Bambi Edlund
I went to New York this week to see the fabulous new play Hello Failure by Seattle's own Kristen Kosmas at P.S. 122, and to take care of some business, get into some trouble, and check in on some friends. I'm reporting to you now from the exotic and glamorous Bushwick neighborhood of Brooklyn, which is not, apparently, the namesake of Houston rapper Bushwick Bill of the Geto Boys, but which is the latest Brooklyn neighborhood to be infested with the plague of conformist Williamsburg hipsters seeking cheap rent who are incrementally destroying New York in every direction. (No offense to the conformist Williamsburg hipsters who let me crash at their place and use their computer.)

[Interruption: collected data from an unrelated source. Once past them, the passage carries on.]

Computed values

compound  symmetry  system  method  remark  result  lab value
Ba2CaAu  R3m  neutral Ba interstitial, 28-atom cell  HSE06 hybrid DFT  doubtful: the cell, or its vacuum, may be too small for this result  DOS near E_F (about ±0.4 eV) 0.947 states/eV per atom  -
Hf6Zr2Mn  P-62m  -  DFT-LDA  -  DOS near E_F (about ±0.4 eV) 1.175 states/eV per atom  -
CsSnF2Br  Cm  neutral interstitial Li, 35-atom cell, from the pure elements  GGA-PBEsol  -  E_form -0.59 eV  -
PdPS  Pbcn  2D sheet, 1 layer  r2SCAN+D3(BJ)  -  calculated E_g 1.43 eV  bulk PdPS (Pbcn): optical gap = 1.38 eV (single crystal, 298 K, optical transmission)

Calculated properties

RuMn3Cr4 (Pmmm) by MS-PBEl => mean density of states in a window of roughly ±0.2 eV centred on EF 1.327 states/eV per atom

Simulation summary

Ga7P4AsSb2 [Cm], neutral Ga vacancy (site 3 of 7), 28-atom cell, from the pure elements
functional: optB86b-vdW
remark: doubtful: it includes the strain energy of another functional's geometry
formation energy: 2.6 eV

KCr₃S₅ [C2/m, No. 12], V_S[0] (site 4 of 5), 36-atom simulation cell, with respect to the elemental phases
functional: optB88-vdW
remark: not the ground state; doubtful: it includes the strain energy of another functional's geometry
formation energy: 3.2 eV

Sc₂MoGa₅ [I4mm, No. 107], V_Mo[0], 32-atom simulation cell, with respect to the elemental phases
functional: DFT-HSE06
remark: doubtful: it includes the strain energy of another functional's geometry
formation energy: 1.0 eV

InGa3N4 [P-4m2], neutral In vacancy, 32-atom cell, from the pure elements
functional: DFT-HSE06
remark: doubtful: it includes the strain energy of another functional's geometry
formation energy: 6.0 eV

In₃Ga₂AlAs₆ [Pmm2, No. 25], V_As[0] (site 2 of 4), 24-atom simulation cell, with respect to the elemental phases
functional: SevenNet-0 (machine-learned potential)
formation energy: 1.9 eV

CuGaSiSe₄ [I4̄, No. 82], Liᵢ[0], 35-atom simulation cell, with respect to the elemental phases
functional: DFT-HSE06
remark: doubtful: it includes the strain energy of another functional's geometry
formation energy: 0.1 eV

Y₆ScInN₈ [P2/m, No. 10], V_Y[0] (site 4 of 4), 32-atom simulation cell, with respect to the elemental phases
functional: DFT (LDA)
remark: doubtful: it includes the strain energy of another functional's geometry
formation energy: 9.9 eV

BaIrRhO₆ [P312, No. 149], Fᵢ[0], 27-atom simulation cell, with respect to the elemental phases
functional: DFT-PBEsol
formation energy: -1.0 eV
Bi2Sb2SeSTe4 (space group P2/m) by DFT-LDA -> energy of mixing from BiSbSeTe2 and BiSbSTe2 in the P2/m structure 3.328 meV/atom, shear modulus (Hill average) 23.98 GPa, Young's modulus (Hill average) 59.85 GPa, highest zone-centre vibration of the computed cell 182.9 cm⁻¹, Poisson's ratio (Hill average) 0.248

Compound & Space group & Case & Functional & Result \\
\hline
cubic Ni3InN & No. 221 & (111) face, N termination above Ni3In and, on the other side, Ni3In termination above N & r2SCAN meta-GGA & mean surface energy 1.53 J/m²; mean tensile surface stress averaged over directions 2.8 N/m \\
monoclinic In3BiTe & No. 11 & (100) face, a half-occupied layer of In termination above In and Bi and, on the other side, a half-occupied layer of In termination above Te & r2SCAN+rVV10 & mean surface energy 0.41 J/m²; mean tensile surface stress averaged over directions 0.2 N/m \\
Heusler Rh2MnAl & - & (111) face, Mn termination above Rh and, on the other side, Rh termination above Al & r2SCAN meta-GGA & mean surface energy 2.44 J/m²; mean tensile surface stress averaged over directions 2.6 N/m \\
orthorhombic NdMnB4 & No. 55 & (010) face, 2 B termination above Nd & r2SCAN meta-GGA & mean surface energy 2.37 J/m²; mean tensile surface stress averaged over directions 0.6 N/m \\
MgCr2O4 & Cmcm & (001) surface, ending in MgO over O and, on the other side, ending in O over Cr & r2SCAN+U & mean surface energy 1.62 J/m²; filled surface states above valence top 0.59 eV; empty surface states below conduction bottom 0.24 eV; mean tensile surface stress averaged over directions -1.9 N/m \\
monoclinic Cu2HgSnTeS3 & No. 8 & (110) face, a half-occupied layer of Hg termination above Te and, on the other side, a half-occupied layer of Hg termination above S & r2SCAN meta-GGA & mean surface energy 0.35 J/m²; mean tensile surface stress averaged over directions 0.2 N/m \\
Sr2Zn4Ga3Sn & P-4m2 & (100) surface, ending in SrZn2GaSn over SrZn2Ga2 and, on the other side, ending in SrZn2Ga2 over SrZn2GaSn & r2SCAN meta-GGA & mean surface energy 0.85 J/m²; mean tensile surface stress averaged over directions 1.4 N/m \\
Y4RhZn2Al & R-3m & (0001) surface, ending in Zn over Y and, on the other side, ending in Y over Rh & r2SCAN meta-GGA & mean surface energy 1.28 J/m²; mean tensile surface stress averaged over directions 1.8 N/m \\
V2Ru3Zn & P4/mmm & (100) surface, ending in V2Zn over 3 Ru and, on the other side, ending in 3 Ru over V2Zn & r2SCAN meta-GGA & mean surface energy 2.84 J/m²; mean tensile surface stress averaged over directions 2.1 N/m \\
rhombohedral TbFe3(BO3)4 (terbium ferroborate) & No. 155 & (10-11) face, 2 O termination above Fe and, on the other side, O termination above O and B & r2SCAN+U & mean surface energy 0.87 J/m²; filled surface states above valence top 0.84 eV; mean tensile surface stress averaged over directions 2.3 N/m \\
orthorhombic NbCoB2 & No. 62 & (100) face, 2 Co termination above Nb and, on the other side, Nb termination above B & r2SCAN meta-GGA & mean surface energy 3.20 J/m²; mean tensile surface stress averaged over directions 2.6 N/m \\
hexagonal HfCoGa & No. 189 & (11-20) face, a half-occupied layer of Ga termination above 2 Hf and, on the other side, a half-occupied layer of Ga termination above 2 Ga & r2SCAN meta-GGA & mean surface energy 2.23 J/m²; mean tensile surface stress averaged over directions 1.6 N/m \\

First-principles data

TiNbVSn (space group F-43m), (110) surface, 4.5 Å film by r²SCAN (remark: doubtful) => electron work function 4.29 eV
rhombohedral Ba$_{2}$RhNi$_{2}$ (space group R$\bar{3}$m), (11$\bar{2}$0) slab, 4.2 Å thin film by HSE => electron work function 2.62 eV
tetragonal Mg$_{2}$Ru$_{2}$Sn (space group P4/mbm), (100) slab, 13.2 Å thin film by r²SCAN => electron work function 3.91 eV
tetragonal SrPd$_{4}$Si$_{2}$ (space group P4$_{2}$/mnm), (001) slab, 9.4 Å thin film by r²SCAN => electron work function 3.66 eV
orthorhombic NaCdAs (space group Pnma), (001) slab, 16.0 Å thin film by GGA-PBEsol => electron work function 3.30 eV
tetragonal Y$_{2}$ScAg (space group P4/mmm), (110) slab, 9.9 Å thin film by EV93 => electron work function 2.57 eV
HfTiMnRh, (110) film, thickness ≈ 9 Å, Cu substituted for the outermost Mn by r²SCAN (remark: doubtful: a missing or small moment may come from starting with too little spin, or none) => electron work function 4.06 eV
orthorhombic CaNiIn$_{4}$ (space group Cmcm), (110) slab, 8.5 Å thin film by HSE => electron work function 3.65 eV
SrLa2 (space group I4/mmm), (110) surface, 7.9 Å film by GGA-PBEsol => electron work function 2.77 eV
SrNiGe2 (space group Cmcm), (001) surface, 6.3 Å film by GGA-PBEsol => electron work function 3.70 eV
RhAg3Zn4 (space group P4/mmm), (110) surface, 4.3 Å film by HSE => electron work function 4.29 eV
tetragonal TiNbC$_{2}$ (space group P4/mmm), (110) slab, 6.6 Å thin film by r²SCAN => electron work function 3.65 eV
NdP (space group Fm-3m), (001) surface, 5.8 Å film by PBEsol+D3 (remark: doubtful: the run may have ended in a false, metastable or unconverged electronic or spin state) => electron work function 3.96 eV
tetragonal CoPdNi$_{2}$ (space group I$\bar{4}$m2), (100) slab, 3.6 Å thin film by HSE (remark: doubtful) => electron work function 4.42 eV
Pb2CGe (space group R3m), (11-20) surface, 6.1 Å film by r2SCAN+D3(BJ) => electron work function 3.25 eV
TiAl (space group Pmma), (010) surface, 17.4 Å film by r²SCAN => electron work function 4.02 eV
WRh$_{2}$Cu, (100) film, ~8 Å slab cut parallel to the {110} planes of the tetragonal parent structure by HSE => electron work function 4.79 eV
YNiGe2 (space group Cmcm), (100) surface, 10.1 Å film by HSE03 => electron work function 4.13 eV
tetragonal La$_{2}$NiGa$_{10}$ (space group I4/mmm), (101) slab, 8.5 Å thin film by r²SCAN => electron work function 4.16 eV
V8Au (space group I4/mmm), (101) surface, 11.6 Å film by vdW-DF-C09 => electron work function 3.39 eV
hexagonal TaWCN (space group P$\bar{6}$m2), (11$\bar{2}$0) slab, 7.3 Å thin film by optB88-vdW => electron work function 4.83 eV
monoclinic Nb$_{3}$Rh$_{7}$ (space group C2/m), (100) slab, 6.9 Å thin film by OFR2 => electron work function 3.91 eV
cubic PdAsS (space group P2$_{1}$3), (001) slab, 8.9 Å thin film by v2-sregTM => electron work function 5.16 eV
Ag$_{3}$Cu, (0001) film, thickness ≈ 9 Å, Au substituted for the outermost Ag by HSE => electron work function 4.82 eV
Co2Cu5 (space group Immm), (100) surface, 4.9 Å film by r²SCAN => electron work function 4.38 eV
Ce$_{2}$S$_{3}$, (001) film, thickness ≈ 8 Å, Te substituted for the outermost S by GGA-PBEsol => electron work function 4.02 eV
rhombohedral MgSc$_{4}$PtCu$_{2}$ (space group R$\bar{3}$m), (10$\bar{1}$0) slab, 6.7 Å thin film by WC => electron work function 2.70 eV
cubic Pd$_{2}$AgSb (space group Fm$\bar{3}$m), (110) slab, 9.1 Å thin film by r2SCAN+SOC => electron work function 4.58 eV
Hf4PdCu (space group P4/mmm), (110) surface, 9.0 Å film by HSE => electron work function 3.74 eV
tetragonal HfVAu$_{4}$ (space group P4/mmm), (110) slab, 4.9 Å thin film by r²SCAN (remark: doubtful) => electron work function 4.49 eV
monoclinic BaCaZn (space group C2/m), (010) slab, 8.8 Å thin film by r²SCAN => electron work function 2.47 eV
orthorhombic ZrCoGe (space group Pnma), (001) slab, 3.6 Å thin film by HSE => electron work function 3.55 eV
DFT results

1. HgAs2O6 [P-31m]: r2SCAN+SOC intrinsic conductivity normalised by the relaxation time τ at 900 K 0.0022 ×10¹⁸ per Ω m s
Computed values

crystal, symmetry, case, theory, remark, electronic DOS in a window of about ±0.4 eV centered on the Fermi energy [states/eV per atom]
Mg2La3Ag, "C2/m, no. 12", "Hf atom occupying a La lattice site (Hf_La) (next to 4 Ag, 6 La and 4 Mg), 1/12 substitution", HSE, -, 0.840
CaCu2O3, Pmmn, "Pd substituting for Ca, 1 in 8", HSE03, "doubtful: the cells may differ in a second way, such as a distortion that only some of them made, so their differences needn't come from the stated change", 0.177
Ca3Zn, "Cmcm, no. 63", -, GGA-PBEsol, -, 1.090
HfW2TiO8, Imm2, "N substituting for O (site 1 of 4), 3.12% N", rev-vdW-DF2, "doubtful: the average over energy may be far from the value at the Fermi level itself, and can even change the other way", 0.408
SrSi2, "R-3m, no. 166", -, mBEEF, -, 0.133
AgCu3, "C2/m, no. 12", "Pd atom occupying a Cu lattice site (Pd_Cu) (next to 4 Ag and 8 Cu), 3.7% Pd substitution", r²SCAN, -, 0.288
PdNi3N, "Cm, no. 8", "neutral N vacancy defect (v_N) (4-fold site), calculated in a cell of 30 atoms", optPBE-vdW, "doubtful: the average over energy may be far from the value at the Fermi level itself, and can even change the other way", 1.326
HfZrTi2N4, R-3m, "Ta substituting for Hf, 1 in 4", HSE, -, 0.317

Calculated properties

crystal & space group & case & functional & density of states N(E) averaged over approximately E$_{F}$ ± 0.2 eV [states/eV per atom] \\
\hline
TiCrP & P-62m & at 20 GPa & rSCAN & 0.441 \\
WReTe4 & - & sheet & GGA-PBEsol & 0.339 \\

Yes, it's another glorious week in New York for your humble columnist, starting at JFK airport, where, in the process of helping a charming little old lady (probably a pickpocket) negotiate the proper series of shuttle and train transfers to Manhattan to visit her ailing sister-in-law, I groggily got on the E train with her, not on my train at all, and proceeded to spend the morning of my first day on a leisurely tour of many, many different subway stops across the boroughs of Queens, Brooklyn, and Manhattan. I was heading to a 9:30 meeting down on Wall Street, not because my indie-rock fortunes require that I personally monitor the stock exchange, but for altogether more tragic and hilarious reasons. In the aftermath of 9/11, most of the banks and investment brokerages started hightailing it out of the financial district and setting up shop in the relatively more bustling areas of Midtown, where they could kid themselves that they would be safer from terrorist attack at least until the terrorists got hard-ons for Radio City Music Hall. Unfortunately, that area was the traditional home of all the record labels and TV networks, and as the rents started rising and the suits started pouring into the neighborhood, the first people to be displaced were the smaller labels and publishing houses operating on the lower floors of Rockefeller Center. Those small labels and publishers went where the office rents were cheapest, down in the now half-deserted canyons of Wall Street. The juxtaposition of rock slouchers and financial district bluebloods is a treat for the eye.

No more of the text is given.